I am currently running on my university's computing nodes to train my pytorch model. My data is on the University's remote filesystem as well. I have num_workers>0 and multiple runs going on in parallel. Although I have never had this problem before, now all of my runs seem to crash with this error:
PermissionError: Caught PermissionError in DataLoader worker process 6.
Original Traceback (most recent call last):
File "/root/miniconda3/envs/MASynth/lib/python3.9/site-packages/torch/utils/data/_utils/worker.py", line 308, in _worker_loop
data = fetcher.fetch(index) # type: ignore[possibly-undefined]
File "/root/miniconda3/envs/MASynth/lib/python3.9/site-packages/torch/utils/data/_utils/fetch.py", line 51, in fetch
data = [self.dataset[idx] for idx in possibly_batched_index]
File "/root/miniconda3/envs/MASynth/lib/python3.9/site-packages/torch/utils/data/_utils/fetch.py", line 51, in <listcomp>
data = [self.dataset[idx] for idx in possibly_batched_index]
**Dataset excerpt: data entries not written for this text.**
{"formula": "CaMg11Ag", "sg": "C2/m", "xc": "r2SCAN", "states at the Fermi level [per eV per atom]": 0.48}
{"formula": "Ag3Al4", "sg": "I4mm", "xc": "r2SCAN", "states at the Fermi level [per eV per atom]": 0.30}
{"formula": "Zr2Ti5Co2Ni", "sg": "P4/mbm", "xc": "r2SCAN", "states at the Fermi level [per eV per atom]": 0.96}
{"formula": "Ba2Pd3ZnGa4", "sg": "P-4m2", "xc": "r2SCAN", "states at the Fermi level [per eV per atom]": 0.53}
{"formula": "BeAlB", "sg": "F-43m", "xc": "r2SCAN", "states at the Fermi level [per eV per atom]": 0.013}
{"formula": "Sc6Mg5Sb", "sg": "Cmmm", "xc": "r2SCAN", "states at the Fermi level [per eV per atom]": 0.77}
{"formula": "TiIr6Zn5", "sg": "Immm", "xc": "r2SCAN", "states at the Fermi level [per eV per atom]": 0.35}
{"formula": "Mg5Rh6Si", "sg": "Cmmm", "xc": "r2SCAN", "states at the Fermi level [per eV per atom]": 0.35}
{"formula": "VCrAl", "sg": "P3m1", "xc": "r2SCAN", "states at the Fermi level [per eV per atom]": 0.41}
{"formula": "NbMnIr6", "sg": "P-6m2", "xc": "r2SCAN", "states at the Fermi level [per eV per atom]": 0.55}
{"formula": "GdRhIn", "sg": "P-62m", "xc": "r2SCAN", "states at the Fermi level [per eV per atom]": 0.61}
{"formula": "Sc3PtZn3Si2", "sg": "P-62m", "xc": "r2SCAN", "states at the Fermi level [per eV per atom]": 0.37}
{"formula": "Ta2Mn3Ni", "sg": "R-3m", "xc": "r2SCAN", "states at the Fermi level [per eV per atom]": 0.88}
{"formula": "La2Pd4Sb3P", "sg": "P-4m2", "xc": "r2SCAN", "states at the Fermi level [per eV per atom]": 0.33}
{"formula": "CaCu8Zn3", "sg": "P3m1", "xc": "r2SCAN", "states at the Fermi level [per eV per atom]": 0.32}
{"formula": "Y3Fe2Sn4", "sg": "P-1", "xc": "r2SCAN", "states at the Fermi level [per eV per atom]": 0.38}
{"formula": "CaLaPd2In4", "sg": "Amm2", "xc": "r2SCAN", "states at the Fermi level [per eV per atom]": 0.44}
{"formula": "ScGaAl", "sg": "Pnma", "xc": "r2SCAN", "states at the Fermi level [per eV per atom]": 0.63}
{"formula": "CaNi6Ge4", "sg": "P-6m2", "xc": "r2SCAN", "states at the Fermi level [per eV per atom]": 0.43}
{"formula": "Cu3Au13", "sg": "Amm2", "xc": "r2SCAN", "states at the Fermi level [per eV per atom]": 0.27}
{"formula": "MgAg2Au9", "sg": "P4/mmm", "xc": "r2SCAN", "states at the Fermi level [per eV per atom]": 0.27}
{"formula": "EuIn4", "sg": "C2/m", "xc": "r2SCAN", "states at the Fermi level [per eV per atom]": 0.37}
{"formula": "ordered W0.5Mo0.5Rh", "sg": "Pmm2", "xc": "r2SCAN", "states at the Fermi level [per eV per atom]": 0.71}
{"formula": "Sr3Ga2Ge4", "sg": "C2/m", "xc": "r2SCAN", "states at the Fermi level [per eV per atom]": 0.41}
{"formula": "BaRh6B4", "sg": "P6/mmm", "xc": "r2SCAN", "states at the Fermi level [per eV per atom]": 0.26}
{"formula": "Ag2InF6", "sg": "P4_2/mnm", "xc": "r2SCAN", "states at the Fermi level [per eV per atom]": 0.32}
{"formula": "YAuGa4", "sg": "Cmcm", "xc": "r2SCAN", "states at the Fermi level [per eV per atom]": 0.31}
{"formula": "Nb6FeRh", "sg": "I4/mmm", "xc": "r2SCAN", "states at the Fermi level [per eV per atom]": 0.83}
{"formula": "Sr2CeI6", "sg": "C2/m", "xc": "r2SCAN+rVV10", "states at the Fermi level [per eV per atom]": 0.43}
{"formula": "CeAuGe", "sg": "P63/mmc", "xc": "r2SCAN", "states at the Fermi level [per eV per atom]": 0.20}
{"formula": "rhodplumsite (Rh3Pb2S2)", "xc": "r2SCAN", "states at the Fermi level [per eV per atom]": 0.50}
{"formula": "ScNbPd14", "sg": "P4/mmm", "xc": "r2SCAN", "states at the Fermi level [per eV per atom]": 0.94}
Li4Sr2MgSi2N6 [C2/m]; r²SCAN; lattice contribution to the thermal conductivity along a at 300 K (Boltzmann transport, r2SCAN functional): 2.89 W/(m·K); lattice thermal conductivity along the b axis at 300 K (BTE, r2SCAN): 2.28 W/(m·K); r2SCAN BTE lattice thermal conductivity along c at 300 K: 2.91 W/(m·K); phonon mean free path at 50% cumulative lattice thermal conductivity at 300 K (BTE, r2SCAN): 11.7 nm; isotopically pure average lattice thermal conductivity at 300 K (r2SCAN, BTE): 2.77 W/(m·K); four-phonon scattering fraction for heat-carrying modes at 300 K from the Boltzmann transport equation with r2SCAN: 13.0 %
stannite-type CuZn2GaSe4; r²SCAN; lattice contribution to the thermal conductivity along a at 300 K (Boltzmann transport, r2SCAN functional): 9.17 W/(m·K); lattice thermal conductivity along the b axis at 300 K (BTE, r2SCAN): 9.17 W/(m·K); r2SCAN BTE lattice thermal conductivity along c at 300 K: 9.94 W/(m·K); phonon mean free path at 50% cumulative lattice thermal conductivity at 300 K (BTE, r2SCAN): 149.7 nm; isotopically pure average lattice thermal conductivity at 300 K (r2SCAN, BTE): 9.59 W/(m·K); four-phonon scattering fraction for heat-carrying modes at 300 K from the Boltzmann transport equation with r2SCAN: 13.0 %
scheelite SrWO4 [I4_1/a]; r²SCAN; lattice contribution to the thermal conductivity along a at 300 K (Boltzmann transport, r2SCAN functional): 3.17 W/(m·K); lattice thermal conductivity along the b axis at 300 K (BTE, r2SCAN): 3.17 W/(m·K); r2SCAN BTE lattice thermal conductivity along c at 300 K: 3.02 W/(m·K); phonon mean free path at 50% cumulative lattice thermal conductivity at 300 K (BTE, r2SCAN): 19.4 nm; isotopically pure average lattice thermal conductivity at 300 K (r2SCAN, BTE): 3.13 W/(m·K); four-phonon scattering fraction for heat-carrying modes at 300 K from the Boltzmann transport equation with r2SCAN: 6.1 % [experiment: thermal conductivity = 3.133 W/(m K) (in the basal plane, 303.15 K, laser flash diffusivity with DSC specific heat), thermal conductivity = 2.948 W/(m K) (along c, 303.15 K, laser flash diffusivity with DSC specific heat)]
In2Ga4O9 [P-3c1]; r²SCAN; lattice contribution to the thermal conductivity along a at 300 K (Boltzmann transport, r2SCAN functional): 6.34 W/(m·K); lattice thermal conductivity along the b axis at 300 K (BTE, r2SCAN): 6.34 W/(m·K); r2SCAN BTE lattice thermal conductivity along c at 300 K: 8.68 W/(m·K); phonon mean free path at 50% cumulative lattice thermal conductivity at 300 K (BTE, r2SCAN): 43.6 nm; isotopically pure average lattice thermal conductivity at 300 K (r2SCAN, BTE): 7.19 W/(m·K); four-phonon scattering fraction for heat-carrying modes at 300 K from the Boltzmann transport equation with r2SCAN: 7.0 %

Computed values

According to AM05, AgHfGe [#189] (2 GPa) has an electronic density of states near the Fermi level (within about 0.2 eV) of 0.618 states/eV per atom.

At the DFT (PBE) level, FeAl<sub>3</sub>La<sub>4</sub>O<sub>12</sub> [#229] (remark: doubtful) shows a cell volume per atom of 11 Å³ per atom.

At the DFT-LDA level, NbLiO<sub>3</sub> [#33] shows a computed minimum direct band gap of 3.123 eV. Experimentally, NbLiO3 (R3c) has a smallest direct gap of 4.12 eV (optical absorption).

According to DFT (PBEsol), zinc blende CdTe has a bulk elastic modulus of 41 GPa. Experiment gives CdTe (F-43m) a bulk modulus of 42.4 GPa.

At the DFT-LDA level, SrLi<sub>2</sub>GeS<sub>4</sub> [#121] (+1.6% biaxial strain parallel to (001), zero out-of-plane strain) shows a hole effective mass (harmonic mean over directions) of 0.720 mₑ, an E<sub>strain</sub> of 3.613 meV/atom and a mean in-plane stress (negative in compression) of 1.895 GPa.

According to DFT-LDA, WTiGe<sub>2</sub>Si<sub>2</sub> [#5] has a computed band gap E<sub>g</sub> of 0.0 eV.

According to DFT-LDA, Mg3Al2N4 [C2/c] (+3% biaxial strain in the (100) plane) has a computed minimum direct band gap of 2.478 eV.

At the vdW-DF-cx level, PtVS<sub>2</sub>Se<sub>2</sub> [#164] ((0001)-plane biaxial strain: +1.6%) shows an electronic density of states near the Fermi level (within about 0.4 eV) of 0.488 states/eV per atom, a near-E<sub>F</sub> spin polarization of 73.14 % and a largest local magnetic moment (spin contribution) of 1.359 μ_B.

According to PBE+D3(BJ), ordered In<sub>0.5</sub>Ga<sub>0.5</sub>S [#160] (remark: without LO-TO splitting) has a top zone-centre optical mode of 323 1/cm.

According to PBE+D3, InGaTe3 [P63/mmc] has a cell volume per atom of 33 Å³ per atom.

At the DFT (PBEsol) level, GaNi<sub>2</sub>La<sub>2</sub>As [#44] ((001)-plane biaxial strain: +1%) shows an electronic density of states near the Fermi level (within about 0.2 eV) of 0.640 states/eV per atom, an E<sub>strain</sub> of 1.105 meV/atom and a mean in-plane stress (negative in compression) of 1.007 GPa.

At the PET-OMat-S (machine-learned potential) level, tetragonal K3ZnCl5 [I4/mcm] (remark: without LO-TO splitting) shows a top zone-centre optical mode of 297 1/cm.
At the r2SCAN meta-GGA level, an O atom (bonded to 2 In and 1 Ga; 3.63 Å from the defect) at an O vacancy holding two H (charge +2; as one H on metal and a hydroxyl; the missing O was bonded to 2 Ga and 1 Zn; nearest metals Ga at 2.0 Å, Zn at 2.1 Å, Ga at 2.5 Å, Ga at 3.1 Å and In at 3.4 Å) in InGaZnO₄ in the amorphous phase (remark: such values missed their lab check; a learned potential made the glass) shows a ¹⁷O C_Q of 5.56 MHz and an EFG asymmetry parameter η of 0.24.
According to r2SCAN meta-GGA, an O atom (bonded to 4 In; 3.20 Å from the defect) at an O vacancy holding one H (charge +1; as H on metal; the missing O was bonded to 3 In and 1 Ga; nearest metals In at 2.1 Å, In at 2.4 Å, In at 2.5 Å, Ga at 3.2 Å and Ga at 3.4 Å) in amorphous indium gallium oxide with an atomic In:Ga ratio of 3:1 (remark: such values missed their lab check; a learned potential made the glass; includes a lasting rearrangement of the glass) has a ¹⁷O C_Q of -2.53 MHz and an EFG asymmetry parameter η of 0.45.
According to r2SCAN with semicore states, an O atom (bonded to 1 Ga and 3 Zn at 1.87 to 2.04 Å) in a-InGaZnO (In:Ga:Zn = 1:1:4) (defect-free, quenched sample 3) (remark: such values missed their lab check; a learned potential made the glass) has a ¹⁷O C_Q of 2.44 MHz.
At the r2SCAN meta-GGA level, an O atom (bonded to 3 In; 3.20 Å from the defect) at an O vacancy holding one H (charge +1; as H on metal; the missing O was bonded to 3 In and 1 Zn; nearest metals In at 2.0 Å, Zn at 2.5 Å, In at 2.6 Å, In at 2.8 Å and In at 3.0 Å) in amorphous indium zinc oxide with an atomic In:Zn ratio of 5:1 (remark: such values missed their lab check; a learned potential made the glass) shows a ¹⁷O C_Q of 5.04 MHz and an EFG asymmetry parameter η of 0.51.
According to r2SCAN meta-GGA, an O atom (bonded to 1 In and 3 Ga; 3.33 Å from the defect) at interstitial H (charge -1; as a hydroxyl; nearest metals Zn at 2.4 Å, Zn at 2.5 Å, Ga at 2.5 Å, Zn at 2.8 Å and In at 3.1 Å) in amorphous In-Ga-Zn oxide (In:Ga:Zn = 1:3:2) (remark: such values missed their lab check; a learned potential made the glass; metals trap two of the electrons, and in HSE06 such forms are almost never as stable as charge +1; includes a lasting rearrangement of the glass; the sign means little, as η is near 1) has a ¹⁷O C_Q of 2.70 MHz and an EFG asymmetry parameter η of 0.93.
According to LAK on r2SCAN geometries, an O atom (bonded to 3 In and 1 Zn; 2.99 Å from the defect) at an O vacancy holding one H (charge -1; as H on metal; the missing O was bonded to 2 In and 1 Ga; nearest metals In at 2.0 Å, In at 2.3 Å, Ga at 2.4 Å, Ga at 3.0 Å and Zn at 3.5 Å) in a-InGaZnO (In:Ga:Zn = 3:1:2) (remark: such values missed their lab check; a learned potential made the glass; metals trap two of the electrons, and in HSE06 such forms are almost never as stable as charge +1) has a ¹⁷O C_Q of 3.73 MHz.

File "/remote/fs/users/UNet/code/mat_unet/version_4/data_3.py", line 183, in __getitem__
sample['semantic']= to_tensor(normalize_images(np.expand_dims(cv2.resize(read_npz(semantic_dir), dsize=(256, 256), interpolation=cv2.INTER_NEAREST), axis=0), max_val=40))
File "/remote/fs/users/users/UNet/code/mat_unet/version_4/utils.py", line 469, in read_npz
with np.load(file) as data:
File "/root/miniconda3/envs/MASynth/lib/python3.9/site-packages/numpy/lib/npyio.py", line 427, in load
fid = stack.enter_context(open(os_fspath(file), "rb"))
PermissionError: [Errno 13] Permission denied: '/remote/fs/datasets/dataset_name/version_2.0/folder1/folder2/file.npz
All my runs crash at different times with pointers to different files. What could be causing this and how can I fix it?
TIA
Previously, I was able to run multiple parallel processes on the same dataset without any issues. I have checked all permissions necessary for this dataset, and they are fine. I have been trying my best to ensure that my code is bug-free but still not able to get around the 'Permission Error'.